Xanthe White chats to bamboo
Landscape designer Xanthe White talks one-on-one with bamboo, a plant of great cultural and economic importance but also a threat to some ecosystems.
Xanthe: The soundscape of a bamboo forest is one of those experiences that can only be captured in reality. The visual scale of giant grass surrounding you is intensified by the sound that engulfs you not just on every side but above as well. Like Alice in Wonderland we are shrunk, with the light shafts flickering through, swaying stems, our perspectives altered.
Bamboo: Yes humans are used to mowing grass down with cattle and sheep, tractors or motor mowers. We are the queen of the grasses and the strongest of us are very hard to defeat. That makes you feel uncomfortable. Humans like to feel in control of the nature around them, am I not right?
Xanthe: That is probably true. When you can see something growing as you watch perhaps it makes one feel like life is passing too fast. But also I think we are concerned about the damage to the natural environment. To a delicate ecology that is on the brink in places.

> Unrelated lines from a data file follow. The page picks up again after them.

Calculations on Mn₂ZnCuIn₈ [P422, no. 89] with MACE-MPA-0 (machine-learned potential) yield a bulk modulus of 52 GPa.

Calculated properties

tetragonal AlCu2CaSe4 (#121) by PBE -> total magnetic moment per atom 0.00 μ_B/atom
orthorhombic NiSr2H4 (#62) by r²SCAN -> crystallographic density D_x 4.23 g/cc, energy above the lowest-energy combination of other phases 3 meV/atom, E_coh per atom 3.08 eV/atom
Task: estimate the B2GP-PLYP-D3(BJ)//ωB97X-D3(BJ) result for the gas-phase dissociative electron attachment e⁻ + tBuCHO → CH3C(CH2)(CH3)CHO⁻ (rearranged) + H (parent molecule: 2,2-dimethylpropanal) (remark: not checked against measurements).
Answer: thermochemical threshold energy at 0 K 3.25 eV

Task: estimate the RPBE + harmonic transition-state theory on rescaled r²SCAN geometries and vibrations result for $\mathrm{F_{i}}$ migration in TiSi$_2$ [Cmcm] (along the [001] axis of most rapid transport, exposed to HF and H$_2$ at 1 bar each, treated as a dilute solid solution with no compound precipitation) (remark: not checked against measurements).
Answer: log10 of the permeability in atoms/(m s) (100 °C) -33.3, log10 of the permeability in atoms/(m s) (400 °C) -10.7 and log10 of the permeability in atoms/(m s) (800 °C) -0.1

Task: estimate the PBEsol + a Boltzmann size-effect model result for β-MgPd3 [Pm-3m] (averaged over orientations, single crystal with fully diffuse surfaces) (remark: not checked against measurements; its bulk resistivity comes from a calculation that missed its lab check).
Answer: square-wire resistivity at 295 K (5 nm wide) 26.5 μΩ cm, square-wire resistivity at 295 K (10 nm wide) 18.1 μΩ cm, square-wire resistivity at 295 K (20 nm wide) 13.6 μΩ cm and square-wire resistivity at 295 K (50 nm wide) 10.8 μΩ cm

Task: estimate the TASK result for an O vacancy near an interface of the Hf$_{0.5}$Zr$_{0.5}$O$_2$/SiO$_2$/Si(001) stack (1.8 Å into the amorphous Hf0.5Zr0.5O2 from interface 3, the second interface of SiO2 with Hf0.5Zr0.5O2, at a site bonded to 1 Hf + 1 Si) (remark: one site in one model; one charge is only metastable; not converged with the cell's size; a lower structure may be missing; the same calculation in HSE06 missed its lab check).
Answer: transition level above valence band of Si (+2/0) -0.93 eV

Task: estimate the transition-state theory on optB88-vdW//r²SCAN+rVV10 result for the reaction O-H* + MoOF4 → O-MoOF3* + HF at a full inhibitor layer of (dimethylamino)trimethylsilane (bound by SiMe3(NMe2) + H* → SiC3H9* + C2H7N; 2.7 per nm²) on a-Al$_2$O$_3$ (7.2 OH/nm²) (surface cell area 1.11 nm², p = 10 Pa) (remark: not checked against measurements; one patch of a glass that a learned potential made; the slab has a lower form; with estimated vibrations).
Answer: log10 of the net rate per site in s⁻¹, ignoring competing reactions (250 °C) -1.8, log10 of the net rate per site in s⁻¹, ignoring competing reactions (400 °C) -1.4 and log10 of the net rate per site in s⁻¹, ignoring competing reactions (550 °C) -1.1

Q: What does CCSD(T)//PBE0-D3(BJ) give for the gas-phase reaction Al(OEt)3 → Al(OH)(OEt)2 + C2H4 (remark: not checked against measurements)?
A: The activation enthalpy at 298 K (one step) is 268.5 kJ/mol.

Q: What does DFT (PBEsol) give for the layered Ruddlesden-Popper perovskite Sr$_4$Ti$_3$O$_{10}$ ((001) film clamped to the lattice of SrVO3, space group Cmce, the ideal Ruddlesden-Popper cell's axes a ≤ b, single domain at 0 K and fixed strain) (remark: the same calculation in r2SCAN+rVV10 missed its lab check)?
A: The mean static permittivity is 83.0, the static permittivity normal to the film is 53.9, the static permittivity along a is 97.5, the static permittivity along b is 97.5 and the static permittivity along c is 53.9.

Q: What does HSE06-D3(BJ) on r²SCAN+rVV10 geometries give for 5L-MoS$_2$ in the AbA/BaB/AbA/BaB/AbA configuration (sites labeled bottom to top, uppercase for anions and lowercase for cations) (remark: not checked against measurements)?
A: The electrostatic potential step (vacuum above minus below) is 0.0 mV and the out-of-plane 2D polarization (positive upward) is 0.000 pC/m.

Bamboo: Yes that's an argument we always hear but humans choose very carefully what gets blamed. Your own occupation of the landscape is seen as a fundamental right. Humans introduced us then they chastise us and want to send us back behind borders, well we won't just curl up and go back to where we came from, we will persist where ever the opportunity allows – as you and your family would in the same situation.
Xanthe: That's a challenging argument. I think though surely as gardeners we should be conscious of the diversity around us and be somehow responsible guardians. Some bamboos clump so they are less invasive others run and are very hard to manage.
Bamboo: See you said it again, "manage". It's all about control. So some bamboos are superior to others? In your wars you call these sorts of ideas genocide!
Xanthe: I'm sorry I wasn't trying to suggest that you should be wiped out just maybe contained to countries where are you are traditionally important…
Bamboo: It is the same argument. Open the borders, shut the borders. You would like us to block out your neighbours but not run across your lawn. You would like shelter from the wind but want to maintain the views. You say we can live in cities but not in the countryside. I'm not going to change you, I understand this, but nor will you change our nature and it's this strength that will see us survive because in life you just can't keep controlling everything. We will move under fences, into parks, we will occupy what you have left behind. Because you talk about returning us to the places where we belong but you ignore the fact that these forests are disappearing too, that your borders are pushing into the last remnants of wilderness and everywhere there is control. Concrete jungles where even you are not free any more.
Xanthe: I'm not sure if I should be afraid of you or impressed. I'm finding it hard not to listen to your argument but I also feel compelled to protect the forest that is left here even more. Is it perhaps about choosing sides?
Bamboo: No, not at all. Nature is always in competition, constantly changing, and humans are at the moment driving that competition as they extend their borders. Perhaps you will win against us, perhaps but will you win against yourself? Which is the greater challenge? Your kauri forests are dying but you don't stop building around them or trampling through them.
Xanthe: You really have given me something to think about. It's true some bamboo is very gentle and slow some very determined and vigorous… perhaps not at all unlike people.
Bamboo: We have seen dinosaurs come and go and have seen your great civilisations fall. We see time in a different scale like you see us. That is what makes you so afraid.
Xanthe: Yes, I think you are looking at the world differently, I see that after talking to you. I imagined we would discuss philosophy, tradition and ancient arts but this is fascinating. We might need to talk again.
Bamboo: Anytime. I'm not going away anywhere in a hurry.